NOTES TO CONDENSED CONSOLIDATED FINANCIAL STATEMENTS

For the Three Month Period Ended December 31, 2008

(Unaudited)

The condensed consolidated financial statements include our accounts and the accounts of our partially-owned consolidated subsidiaries. Unless the context otherwise requires, “we”, “us”, “our”, “RockTenn” and “the Company” refer to the business of Rock-Tenn Company, its wholly-owned subsidiaries and its partially-owned consolidated subsidiaries. Our references to the business of Rock-Tenn Company do not include entities that we do not consolidate but account for using the equity method.

We are primarily a manufacturer of packaging products, recycled paperboard, containerboard, bleached paperboard and merchandising displays.

Note 1. Interim Financial Statements

Our independent public accounting firm has not audited our accompanying interim financial statements. We derived the condensed consolidated balance sheet at September 30, 2008 from the audited consolidated financial statements included in our Annual Report on Form 10-K for the fiscal year ended September 30, 2008 (the “Fiscal 2008 Form 10-K”). In the opinion of our management, the condensed consolidated financial statements reflect all adjustments, which are of a normal recurring nature, necessary for a fair presentation of our results of operations for the three months ended December 31, 2008 and 2007, our financial position at December 31, 2008 and September 30, 2008, and our cash flows for the three months ended December 31, 2008 and 2007.

We have condensed or omitted certain notes and other information from the interim financial statements presented in this Quarterly Report on Form 10-Q. Therefore, these interim statements should be read in conjunction with our Fiscal 2008 Form 10-K.

The results for the three months ended December 31, 2008 are not necessarily indicative of results that may be expected for the full year.

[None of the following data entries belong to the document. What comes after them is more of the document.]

Relaxed surfaces of CaHf15N8C8 (Pm)

Miller indices refer to the conventional cell with roughly a = 6.4 Å, b = 9.1 Å, c = 6.4 Å, beta = 90.0°. A slab's termination, or an adsorbate's site, needn't be the most stable one. Unless it was free, the lattice is the bulk crystal's, which may come from another functional.

A (010) slab (16 C, 2 Ca, 30 Hf and 16 N atoms), relaxed in LDA with the first 32 atoms held:
64
Lattice="6.4152 0 0 0.0006 6.4206 0 0 0 30.9321" pbc="T T F"
N 0 0 12.01
C 3.208 0.001 12.093
Hf 1.621 1.603 12.083
Hf 4.8 1.599 12.06
N 0.001 3.211 12.097
C 3.209 3.211 12.081
Hf 1.617 4.823 12.06
Hf 4.795 4.82 12.06
Hf 3.197 0.011 14.343
C 1.629 1.653 14.343
N 4.784 1.666 14.343
Hf 0.02 3.193 14.343
Hf 3.213 3.214 14.343
N 4.779 4.75 14.343
N 1.631 4.755 14.343
Ca 6.393 6.398 14.343
C 3.208 0.001 16.593
Hf 1.621 1.603 16.604
Hf 4.8 1.599 16.626
N 0.001 3.211 16.589
C 3.209 3.211 16.605
Hf 1.617 4.823 16.626
Hf 4.795 4.82 16.626
N 0 0 16.677
Hf 3.208 0 18.883
N 1.584 1.61 18.883
C 4.828 1.61 18.883
Hf 3.21 3.213 18.883
Hf 6.41 3.217 18.883
C 1.588 4.812 18.883
C 4.827 4.811 18.883
Hf 6.409 6.414 18.883
C 3.201 0.004 7.501
C 3.201 3.205 7.513
N 0.003 0.005 7.55
Hf 4.809 1.605 7.629
N 0.003 3.205 7.557
Hf 1.605 4.814 7.629
Hf 4.802 4.814 7.627
Hf 1.615 1.605 7.651
N 1.591 1.604 9.76
C 4.825 1.605 9.78
Hf 3.214 3.217 9.834
Hf 6.407 3.219 9.841
C 1.591 4.815 9.779
C 4.823 4.815 9.782
Hf 3.213 6.415 9.83
Hf 6.405 6.41 9.828
Hf 1.598 1.579 21.144
Hf 4.812 1.582 21.13
Hf 1.602 4.841 21.129
Hf 4.813 4.841 21.129
N 6.412 6.418 21.129
C 3.205 0.003 21.185
N 0.002 3.209 21.191
C 3.208 3.213 21.164
Hf 3.197 0.017 23.303
Hf 0.017 3.203 23.272
Hf 3.212 3.217 23.305
C 1.65 1.668 23.405
N 4.757 1.674 23.378
N 1.65 4.748 23.379
N 4.753 4.748 23.385
Ca 6.392 6.401 23.661

A (101) slab (24 C, 3 Ca, 45 Hf and 24 N atoms), relaxed in LDA with the first 32 atoms held:
96
Lattice="9.079 0 0 0 9.0758 0 0 0 26.4586" pbc="T T F"
N 0 4.559 12.048
Hf 2.26 0.012 12.128
Hf 6.818 0.012 12.128
Hf 0 2.252 12.118
C 2.25 2.267 12.119
Hf 4.539 2.267 12.118
C 6.829 2.267 12.119
Hf 2.283 4.521 12.109
Hf 6.796 4.521 12.109
C 4.539 4.55 12.126
Hf 0 6.832 12.12
N 2.246 6.805 12.119
Hf 4.539 6.797 12.119
N 6.833 6.805 12.119
N 4.539 9.056 12.107
C 0 9.058 12.17
N 0 2.203 14.41
Hf 2.283 2.261 14.374
C 4.539 2.273 14.403
Hf 6.796 2.261 14.374
Ca 0 4.534 14.355
N 2.333 4.534 14.387
Hf 4.539 4.533 14.378
N 6.746 4.534 14.387
Hf 2.283 6.807 14.402
C 4.539 6.795 14.374
Hf 6.796 6.807 14.402
N 0 6.865 14.364
Hf 0 9.073 14.394
C 2.262 9.072 14.389
Hf 4.539 9.071 14.391
C 6.817 9.072 14.389
N 0 0.031 7.491
C 0 4.522 7.546
C 4.539 0.019 7.554
N 2.257 2.261 7.623
N 6.822 2.261 7.623
N 4.539 4.519 7.562
C 2.26 6.817 7.587
C 6.818 6.817 7.587
Hf 0 2.277 7.7
Hf 4.539 2.263 7.685
Hf 2.271 4.539 7.675
Hf 6.808 4.539 7.675
Hf 0 6.805 7.685
Hf 4.539 6.799 7.662
Hf 2.274 9.069 7.69
Hf 6.805 9.069 7.69
N 2.328 -0.001 9.791
N 6.751 -0.001 9.791
N 0 2.324 9.789
C 4.539 2.254 9.813
C 2.256 4.538 9.828
C 6.822 4.538 9.828
N 0 6.75 9.82
C 4.539 6.819 9.831
Ca 0 9.072 9.845
Hf 2.293 2.286 9.89
Hf 6.786 2.286 9.89
Hf 0 4.544 9.863
Hf 4.539 4.542 9.884
Hf 2.293 6.786 9.868
Hf 6.786 6.786 9.868
Hf 4.539 9.067 9.882
N 0 0.017 16.649
Hf 4.539 2.245 16.623
Hf 0 2.258 16.644
Hf 2.254 4.561 16.625
Hf 6.825 4.561 16.625
Hf 0 6.817 16.645
Hf 4.539 6.813 16.625
Hf 2.257 9.047 16.639
Hf 6.822 9.047 16.639
C 4.539 0.01 16.674
N 2.256 2.268 16.694
N 6.823 2.268 16.694
C 0 4.512 16.734
N 4.539 4.514 16.68
C 2.253 6.798 16.674
C 6.826 6.798 16.674
N 0 2.333 18.848
Hf 2.283 2.269 18.797
Hf 6.796 2.269 18.797
Hf 4.539 4.539 18.814
Hf 2.275 6.798 18.823
Hf 6.804 6.798 18.823
Hf 4.539 9.064 18.825
N 2.348 0.009 18.887
N 6.731 0.009 18.887
C 4.539 2.264 18.904
Hf 0 4.533 18.864
C 2.27 4.52 18.915
C 6.809 4.52 18.915
N 0 6.718 18.889
C 4.539 6.8 18.945
Ca 0 9.069 19.135

A (10-1) slab (24 C, 3 Ca, 45 Hf and 24 N atoms), relaxed in LDA with the first 32 atoms held:
96
Lattice="9.0766 0 0 0 9.079 0 0 0 26.4442" pbc="T T F"
C 6.855 0 12.049
N 6.793 4.539 12.048
Hf 0.003 0 12.067
N 2.195 0 12.089
Ca 4.502 0 12.066
Hf 2.256 2.283 12.051
N 4.534 2.333 12.066
Hf 6.814 2.26 12.08
C 9.074 2.262 12.066
Hf 0 4.539 12.065
C 2.273 4.539 12.08
Hf 4.525 4.539 12.065
N 4.534 6.746 12.066
Hf 2.256 6.796 12.051
Hf 6.814 6.818 12.08
C 9.074 6.817 12.066
N 0.017 0 14.272
Hf 6.802 0 14.32
N 2.264 2.246 14.334
Hf 4.548 2.283 14.338
C 6.803 2.25 14.334
Hf 9.058 2.283 14.331
C 0.01 4.539 14.343
Hf 2.264 4.539 14.326
C 4.519 4.539 14.326
Hf 6.802 4.539 14.335
N 2.264 6.833 14.334
Hf 4.548 6.796 14.338
C 6.803 6.829 14.334
Hf 9.058 6.796 14.331
Hf 2.265 0 14.361
N 4.509 0 14.396
Ca 9.05 0 7.278
C 2.349 0 7.536
C 4.553 2.277 7.539
N 2.261 4.539 7.531
C 6.813 4.539 7.545
C 4.553 6.802 7.539
Hf 4.546 0 7.605
N 6.731 0 7.602
Hf 2.275 2.275 7.626
N 9.059 2.366 7.562
Hf 4.528 4.539 7.623
Hf 9.074 4.539 7.639
N 9.059 6.713 7.562
Hf 2.275 6.804 7.626
Hf 6.798 2.293 7.657
Hf 6.798 6.786 7.657
N 4.566 0 9.697
Hf 2.225 0 9.773
Hf 6.848 0 9.821
N 9.052 0 9.805
C 2.27 2.249 9.777
Hf 0.021 2.263 9.814
Hf 4.509 2.281 9.832
N 6.801 2.25 9.759
Hf 2.262 4.539 9.838
C 4.552 4.539 9.787
Hf 6.805 4.539 9.836
C 9.056 4.539 9.774
Hf 0.021 6.816 9.814
C 2.27 6.83 9.777
Hf 4.509 6.798 9.832
N 6.801 6.829 9.759
C 2.31 0 16.621
Hf 4.529 0 16.577
Ca 9.047 0 16.565
Hf 2.288 2.263 16.584
C 4.531 2.259 16.626
Hf 6.778 2.297 16.561
N 2.245 4.539 16.639
Hf 4.534 4.539 16.58
C 6.808 4.539 16.637
Hf 9.058 4.539 16.575
Hf 2.288 6.816 16.584
C 4.531 6.82 16.626
Hf 6.778 6.782 16.561
N 6.745 0 16.684
N 9.071 2.331 16.661
N 9.071 6.748 16.661
Hf 6.805 0 18.748
Hf 2.259 0 18.78
N 6.807 2.236 18.838
Hf 4.529 2.27 18.78
Hf 9.074 2.266 18.755
Hf 2.264 4.539 18.774
Hf 6.796 4.539 18.783
Hf 4.529 6.809 18.78
N 6.807 6.843 18.838
Hf 9.074 6.813 18.755
N 4.557 0 18.872
N 9.021 0 18.949
C 2.25 2.255 18.866
C 4.539 4.539 18.918
C 9.057 4.539 18.889
C 2.25 6.824 18.866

Note 2. New Accounting Standards

Recently Adopted Standards

We adopted Statement of Accounting Standards No. 157, “Fair Value Measurements” (“SFAS 157”) as of October 1, 2008, the beginning of our current fiscal year. See “Note 10. Fair Value.

Recently Issued Standards

In December 2007, the Financial Accounting Standards Board (“FASB”) issued SFAS No. 141 (revised 2007), “Business Combinations” (“SFAS 141(R)”). SFAS 141(R) expands the definition of a business combination and requires the fair value of the purchase price of an acquisition, including the issuance of equity securities, to be determined on the acquisition date. SFAS 141(R) also requires that all assets, liabilities, contingent considerations, and contingencies of an acquired business be recorded at fair value at the acquisition date. In addition, SFAS 141(R) requires that acquisition costs generally be expensed as incurred, restructuring costs generally be expensed in periods subsequent to the acquisition date, and changes in deferred tax asset valuation allowances and acquired income tax uncertainties after the measurement period impact income tax expense. SFAS 141(R) is effective for fiscal years beginning after December 15, 2008 (October 1, 2009 for us) with early adoption prohibited. We are currently evaluating the effect the implementation of SFAS 141(R) will have on our consolidated financial statements.

In December 2007, the FASB issued SFAS No. 160, “Noncontrolling Interests in Consolidated Financial Statements, an Amendment of ARB No. 51” (“SFAS 160”). SFAS 160 changes the accounting and reporting for minority interests such that minority interests will be recharacterized as noncontrolling interests and will be required to be reported as a component of equity, requires that purchases or sales of subsidiaries’ equity interests that do not result in a change in control be accounted for as equity transactions and, upon a loss of control, requires the interest sold, as well as any interest retained, to be recorded at fair value with any gain or loss recognized in earnings. SFAS 160 is effective for fiscal years beginning on or after December 15, 2008 (October 1, 2009 for us) with early adoption prohibited. We are currently evaluating the effect the implementation of SFAS 160 will have on our consolidated financial statements.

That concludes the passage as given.